Comparing to my results, the results from the paper stylized more heavily so that the resulting images are more abstract (the style images are more abstract compare to photos). I could change my num_steps or learning rate or alpha/beta to make the results closer to the output of the paper. However, I decided to keep this version of the outputs since it preserves the contents well and is already able to indicate that the style is successfully tranferred.



(3) Apply to Own Contents & Styles

Here are several transformations applied to images from my own collection. In the success cases, the styles are transferred well onto the objects in the content images; the failed cases still transforms the 'coloring' and 'texture', but they are not very visually appealing. For the first failed case, I used a photo instead of an artwork and the style might not be very striking since changing hyperparameters did not gave me an improved result. In the second failed case, I applied the style of a landscape image to a portrait photo.
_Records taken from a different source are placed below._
* Al₀.₃₇₅Ga₀.₆₂₅Sb/ZnTe interface, strained to GaSb (110): ML-HSE06 with spin–orbit coupling (remark: this method failed a lab check) electron barrier from the first layer into the second 0.26 eV
* rhombohedral GdKTe₂ [R32], tellurium-on-gadolinium antisite defect (Te(Gd)): ML-hybrid DFT (HSE06) (remark: further charges may be stable) transition level above valence band (0/-1) 0.96 eV
* Nb3Be3Ga2 [Cmcm], (114) surface: ML-DFT (r2SCAN) work function 4.55 eV
* rhombohedral PtTe₂S₂(0001) surface [R3̄]: ML-r2SCAN+rVV10 work function 5.08 eV
* tetragonal Ru₂FeV₃ [P4/mmm]: ML-DFT (r2SCAN) plasma frequency 4.33 eV
* monoclinic Bi₄TaHoO₉ [P2₁]: ML-DFT (r2SCAN) (remark: without LO-TO splitting) highest zone-center phonon 742 cm-1
* tetragonal ZrS (001)/cubic Ba₂MgWO₆ (100) interface: ML-r2SCAN+rVV10 with HSE06 band edges (remark: this method failed a lab check) electron barrier 0.56 eV
* monoclinic CuNbO₃ (110)/TiO₂ (100) (P4₂/mnm) interface: ML-r2SCAN+rVV10 with HSE06 band edges valence offset (film less substrate) 1.51 eV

Compound; Symmetry; Case; Functional; Isotopically pure lattice thermal conductivity [W/(m K)]
AgInMo3O8; P3m1; at 300 K; ML-r2SCAN+U; 6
ML-r²SCAN gives SrAuAl11 in C2/m an interband ε2 (3 eV) of 12.
ML-r²SCAN gives Hf3TlB5 in P-6m2 a density of 12 g/cm³.
ML-r²SCAN+U predicts that Mn3Mo3O8 in C2/m has a largest spin moment within a sphere of 4.1 μB.
ML-r²SCAN shifted to the HSE06 gap + SOC predicts that Rb3ICl2 in P-3m1 has an onset of direct absorption at 1 per μm of 4.8 eV.
ML-r²SCAN predicts that ZrNiCuGa in F-43m has a daylight through a 10 nm film of 30 %.
ML-r²SCAN gives BiSnO2P in P63cm an elastic constant (C33) of 76 GPa.
ML-r²SCAN predicts that Zr2Zn12CrGa3 in P21/m has a largest spin moment within a sphere of 3.1 μB.
ML-r²SCAN+rVV10 gives BaFeBi4S16 in P-1 an estimated least direct gap of 0.8 eV.
ML-r²SCAN gives Ba3HfP4Ru8Pt5 in Cmcm (remark: probably metallic, and in good metals electrons carry most of the heat) a minimum lattice thermal conductivity of 0.74 W/(m K).
ML-r²SCAN predicts that Ba4V6Si2NiGe7 in P-4m2 has an interband ε2 (0.5 eV) of 24.
ML-r²SCAN+rVV10 gives YAgTeS in Cmm2 (at 300 K) a frequency below which heat is carried (90%) of 147 cm-1.
ML-r²SCAN+rVV10 gives Ta12Fe3Sb3Te7Se12 in C2/m a cohesive energy of 5.3 eV/atom.
ML-r²SCAN predicts that SrZnN in P4/nmm has a hydrostatic bulk modulus of 64 GPa.
ML-r²SCAN+rVV10 gives Pb2LaMgTe4 in P2/m a unscreened plasma energy of free electrons of 2.7 eV.
ML-r²SCAN+U gives CrGeRuO6 in P42nm a density of 6.0 g/cm³.
ML-r²SCAN gives PdIr2Cu in P4/mmm a spin polarisation of current of 2 %.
Surrogate-model predictions for real and hypothetical materials (not simulated directly).

Calculations on intermetallic Sc3Co2Sn8Ir6 in #12 with ML-r2SCAN yield a formation energy of -0.4 eV/atom. With ML-r2SCAN, we obtain for Nb5Co2GaS5 (niobium cobalt gallium sulfide) in #123 a formation energy of -0.8 eV/atom.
CaInSn2 [P4/mmm] | ML-DFT-r2SCAN | Drude plasma frequency: 7.28 eV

Ag3 Ba1 Np1 S9 Sc3 in #5 / ML-GW (G0W0 from r2SCAN) / estimated band gap with spin-orbit coupling: 1.69 eV
N3VPd2 in P4/mmm / ML-r²SCAN / resistivity times mean free path along worst axis: 39.3 ×10⁻¹⁶ Ω m²
ZnCdSe2 in P-4m2, interstitial Cu / ML-r2SCAN+rVV10 with HSE06 band edges (remark: further charges may be stable) / transition level below conduction band (+1/0): 0.00 eV
P2 S7 Zr1 in #70 / ML-r2SCAN+rVV10 / widest phonon gap: 74 cm-1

ML-r²SCAN+rVV10 and r²SCAN predicts that Sr$_2$ZnSb$_2$ (strontium zinc antimonide) (Cmc2$_1$, no. 36) has a maximum e$_{31}$,f of a clamped film of 1.47 C/m2. ML-r²SCAN+rVV10 and r²SCAN gives Ag2CuTaTe4 (P-42m, #111) a maximum e$_{31}$,f of a clamped film of 0.128 C/m2.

Predictions of a model fitted to DFT for known or invented materials.

ML-DD-RSH-CAM with spin-orbit coupling run on rubidium magnesium hydride (RbMgH3) [P63/mmc] finished: estimated band gap = 5.2 eV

Estimates from a network trained on simulations for materials that may not exist

| Crystal | Symmetry | Method | Result |
|---|---|---|---|
| BaSr2Pt | Cmcm | ML-r2SCAN+rVV10 | modulus of elasticity in shear 10.6 GPa |
| trigonal Pd3GeSe5 (10-12) | P31m | an ML model of the study of adsorption in HSE06+D4 (starting from r2SCAN's structures) | energy change on carbon adsorption using the HSE06 hybrid functional with Grimme's D4 dispersion 4.04 eV |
Cs₂TlRhF₆ (cesium thallium rhodium fluoride) (Fm3̄m) was studied in ML-r2SCAN shifted to the HSE06 gap, where its refractive index at long wavelengths equals 1.70.
Mg₅NpSc₂F₁₅ (magnesium neptunium scandium fluoride) (R3) was studied in ML-r2SCAN shifted to the HSE06 gap, where its refractive index at long wavelengths equals 1.547.
Within ML-r2SCAN shifted to the HSE06 gap, RaCaCu2O4 (I4/mmm) is found to have a refractive index at long wavelengths of 2.45.
Within ML-r2SCAN shifted to the HSE06 gap, Cs₂CuF₄ (cesium copper fluoride) (Cmce) is found to have a refractive index at long wavelengths of 1.527.
Within ML-r2SCAN shifted to the HSE06 gap, K₅TbMo₄O₁₆ (potassium terbium molybdenum oxide) (I4₁/a) is found to have a refractive index at long wavelengths of 1.85.
Within ML-r2SCAN shifted to the HSE06 gap, LiFe(CO₃)₂ (R3̄) is found to have a refractive index at long wavelengths of 1.87.
Within ML-r2SCAN shifted to the HSE06 gap, Cd₃SeS₂ (Cc) is found to have a refractive index at long wavelengths of 2.36.
Within ML-r2SCAN+rVV10 shifted to the HSE06 gap, Na₂CuNp₃Se₆ (sodium copper neptunium selenide) (C2/m) is found to have a refractive index at long wavelengths of 2.80.
Pt(NO₂)₃ (R3m) was studied in ML-r2SCAN shifted to the HSE06 gap, where its refractive index at long wavelengths equals 2.08.
Ba2Ca4N3I3 (P-3m1) was studied in ML-r2SCAN+rVV10 shifted to the HSE06 gap, where its refractive index at long wavelengths equals 2.28.
Within ML-r2SCAN shifted to the HSE06 gap, Mg2V2CuTeO7 (P1) is found to have a refractive index at long wavelengths of 2.22.
Cs2TaBr2Cl4 (I4/mmm) was studied in ML-r2SCAN+rVV10 shifted to the HSE06 gap, where its refractive index at long wavelengths equals 1.92.
Mg4In2Ga2SiP8 (P21/m) was studied in ML-r2SCAN+rVV10 shifted to the HSE06 gap, where its refractive index at long wavelengths equals 2.89.
GdCuTcO6 (Amm2) was studied in ML-r2SCAN+U shifted to the HSE06 gap, where its refractive index at long wavelengths equals 2.35.
BaLaAgS₃ (barium lanthanum silver sulfide) (Pnma) was studied in ML-r2SCAN+rVV10 shifted to the HSE06 gap, where its refractive index at long wavelengths equals 2.42.
SrMnO₂F (C2/m) was studied in ML-r2SCAN+U shifted to the HSE06 gap, where its refractive index at long wavelengths equals 1.90.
Surrogate-model predictions (not calculations):

[ML-r2SCAN+rVV10] glassy AlSrHfZrON (14.9 at.% Al, 13.6 at.% Sr, 12.7 at.% Hf, 4.1 at.% Zr, 25.8 at.% O and 29.1 at.% N) (remark: a learned potential made the glass): Young's modulus of elasticity = 108 GPa
[ML-r2SCAN+rVV10] glassy Ge-Te-Se (42 at.% Te and 15 at.% Se, balance Ge) (remark: a learned potential made the glass): Young's modulus of elasticity = 25 GPa
[ML-r2SCAN+rVV10] glassy Ge-S-In (35 at.% S and 14 at.% In, balance Ge) (remark: a learned potential made the glass): Young's modulus of elasticity = 56 GPa
[ML-r2SCAN+rVV10] glassy B-H-N-Bi (19 at.% H, 9 at.% N and 8 at.% Bi, balance B, 2.358 g/cc) (remark: a learned potential made the glass): Young's modulus of elasticity = 229 GPa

Values estimated by a neural network (not calculations).

formula	theory	remark	formation energy [eV atom⁻¹]
glassy Si0.85Ga0.15O1.13N0.53	ML-DFT-r2SCAN	a learned potential made the glass	-2.2
amorphous Ge40As8Se46Sb6	ML-r2SCAN+D3	a learned potential made the glass	-0.1
glassy Se47S36As11Ga6	ML-r2SCAN+D3	a learned potential made the glass	0.0
glassy Te84Sb16	ML-r2SCAN+D3	a learned potential made the glass	0.1
glassy Se87Ga13	ML-r2SCAN+D3	a learned potential made the glass	-0.1
glassy Te42Se32As26	ML-r2SCAN+D3	a learned potential made the glass	0.1
amorphous Sb63Al32La5 oxide	ML-DFT-r2SCAN	a learned potential made the glass	-2.3
glassy La2O3–SiO2–Al2O3 (49.2 mol% La2O3, 48.5 mol% SiO2, 2.3 mol% Al2O3)	ML-DFT-r2SCAN	a learned potential made the glass	-3.5
amorphous Ge30Si5Se65	ML-r2SCAN+D3	a learned potential made the glass	-0.2
amorphous Si64Y15Ta11Ti10 oxynitride with 23% N	ML-DFT-r2SCAN	a learned potential made the glass	-2.6
glassy Al2O3–MgO–La2O3–Ga2O3 (40.8 mol% Al2O3, 40 mol% MgO, 13.6 mol% La2O3, 5.6 mol% Ga2O3)	ML-DFT-r2SCAN	a learned potential made the glass	-3.1
glassy Se46S29Si14Cu11	ML-r2SCAN+D3	a learned potential made the glass	-0.3
glassy Al2O3-La2O3 (molar ratio 79:21)	ML-DFT-r2SCAN	a learned potential made the glass	-3.3
glassy SiO2-La2O3 (molar ratio 96.4:3.6)	ML-DFT-r2SCAN	a learned potential made the glass	-3.0
glassy TiO2-SiO2 (molar ratio 74:26)	ML-DFT-r2SCAN	a learned potential made the glass	-2.9
glassy Te63Se16As15Si6	ML-r2SCAN+D3	a learned potential made the glass	0.0
amorphous As79S21	ML-r2SCAN+D3	a learned potential made the glass	0.1
glassy Y0.63La0.37O1.33N0.12	ML-DFT-r2SCAN	a learned potential made the glass	-3.2
amorphous As46Se54	ML-r2SCAN+D3	a learned potential made the glass	0.0
amorphous Sb72Ti28 oxynitride with 33% N	ML-DFT-r2SCAN	a learned potential made the glass	-1.5
amorphous As16Ga14S70	ML-r2SCAN+D3	a learned potential made the glass	-0.2
glassy SrO–SiO2–Al2O3 (68.8 mol% SrO, 23.7 mol% SiO2, 7.5 mol% Al2O3)	ML-DFT-r2SCAN	a learned potential made the glass	-3.2
glassy Al0.64Y0.36O1.17N0.22	ML-DFT-r2SCAN	a learned potential made the glass	-3.0
glassy La2O3–SiO2–SrO–Sc2O3 (45.5 mol% La2O3, 28.4 mol% SiO2, 22.4 mol% SrO, 3.7 mol% Sc2O3)	ML-DFT-r2SCAN	a learned potential made the glass	-3.4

Estimates, from a fitted model

# ML-estimated linear thermal expansion coefficient [10⁻⁶/K]; ML-estimated hardness [GPa]; ML-estimated thermal conductivity [W/(m K)]; ML-estimated Debye temperature [kelvins]
Zr3V4Mo6, 6.7 6.2 30.8 340
CaGe2N2O2, 7.5 9 6.4 470
Nb0.1O0.9S2, 22 1.7 3.07 200
Sr3Tb2H6Mo3O18, 13 3.7 1.58 330
Ho3PdAg3Ge2, 14 4.1 11.0 270
Zn2FeH6, 22 3.3 2.20 460
BeAs2O4, 20 3.4 3.07 310
CuSi, 13 6.7 46.2 430
VCsSb2, 21 2.1 2.11 140
CsHgBrCl, 41 0.39 0.339 95
Mn0.92Fe0.08O2 (P42/mnm), 7.0 12 13.5 670
AgBi3Te5 (C2/m), 17 0.79 0.77 140
BiS3, 15 1.5 1.45 200
SrAgSb2 (P4/nmm), 18 1.8 13.3 220
Hf2O, 7.8 9 22.8 370
TiSi0.076C0.874, 9 19 31.2 890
ML estimates (not simulated directly).

With ML-r²SCAN, we obtain for thulium vanadate in I4_1/a (temperature: 300 K) a tunnelling percent of conductivity of 5.3.
Calculations on Na3Zn(CO3)(PO4) in P2_1/m (temperature: 300 K) with ML-r²SCAN+U yield a tunnelling percent of conductivity of 33.9.
With ML-r²SCAN, we obtain for GaCrF6 in R-3 (temperature: 300 K) a tunnelling percent of conductivity of 3.1.
With ML-r²SCAN, we obtain for KNiIO6 in P312 (at 300 K) a tunnelling percent of conductivity of 1.6.
Calculations on Ba3Te2S in C2/c (temperature: 300 K) with ML-r²SCAN+rVV10 yield a tunnelling percent of conductivity of 5.0.
With ML-r²SCAN, we obtain for LuYMgS4 in Imma (temperature: 300 K) a tunnelling percent of conductivity of 2.2.
Calculations on BaTe3O7 in P21/c (at 300 K) with ML-r²SCAN yield a tunnelling percent of conductivity of 37.9.
With ML-r²SCAN+rVV10, we obtain for Ca3HgSe6S2 in Pmmm (temperature: 300 K) a tunnelling percent of conductivity of 12.9.
Calculations on BaBe2C2O7 in Pmn2_1 (temperature: 300 K) with ML-r²SCAN yield a tunnelling percent of conductivity of 8.5.
Calculations on Sr4HfO6 in R-3c (temperature: 300 K) with ML-r²SCAN yield a tunnelling percent of conductivity of 15.7.
Calculations on LaTeO4 in P2/c (at 300 K) with ML-r²SCAN yield a tunnelling percent of conductivity of 12.2.
With ML-r²SCAN, we obtain for Mg2SiS4 in Imma (temperature: 300 K) a tunnelling percent of conductivity of 5.7.
With ML-r²SCAN+rVV10, we obtain for Rb16V3Se10S4 in P21 (at 300 K) a tunnelling percent of conductivity of 34.9.
Calculations on AgMg2InTe4 in P-1 (at 300 K) with ML-r²SCAN yield a tunnelling percent of conductivity of 4.4.
With ML-r²SCAN, we obtain for lithium phosphate in P-42m (temperature: 300 K) a tunnelling percent of conductivity of 2.7.
With ML-r²SCAN, we obtain for SrLaRh3O7 in Cmm2 (temperature: 300 K) a tunnelling percent of conductivity of 6.4.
Machine-learning estimates for known or invented materials (not simulated directly):

ML-HSE06+SOC gives the CdS/InAlAs (In content 43.75%) heterojunction (substrate: AlP0.25Sb0.75(001)) (remark: this method failed a lab check) a conduction band offset of In0.4375Al0.5625As with respect to CdS of 0.51 eV.

ML-HSE06+SOC gives the Mg0.1875Cd0.125Zn0.6875O/CdZnO (Cd content 18.75%) heterojunction (substrate: GaN(0001)) (remark: this method failed a lab check) a conduction band offset of Cd0.1875Zn0.8125O with respect to Mg0.1875Cd0.125Zn0.6875O of -0.38 eV.

ML-HSE06+SOC gives the SiGe (Ge content 18.75%)/SiGe (Ge content 53.125%) heterojunction (substrate: Si0.5Ge0.5(001)) (remark: this method failed a lab check) a conduction band offset of Si0.46875Ge0.53125 with respect to Si0.8125Ge0.1875 of 0.32 eV.

ML-HSE06+SOC gives the Zn0.5625Cd0.4375S0.4375Se0.5625/HgMgTe (Hg content 12.5%) heterojunction (substrate: MgS0.1875Te0.8125(001)) (remark: this method failed a lab check) a conduction band offset of Hg0.125Mg0.875Te with respect to Zn0.5625Cd0.4375S0.4375Se0.5625 of 1.17 eV.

The content on the photo is preserved, but there are a lot of noises on the person's face.


Successes

Failures



Summary: What I learned

This project is really interesting and creative. It took me a while to tune the parameters, but the overall process is really fun and rewarding, and I developed a much better understanding about this artistic style algorithm after I implemented what I read in the paper.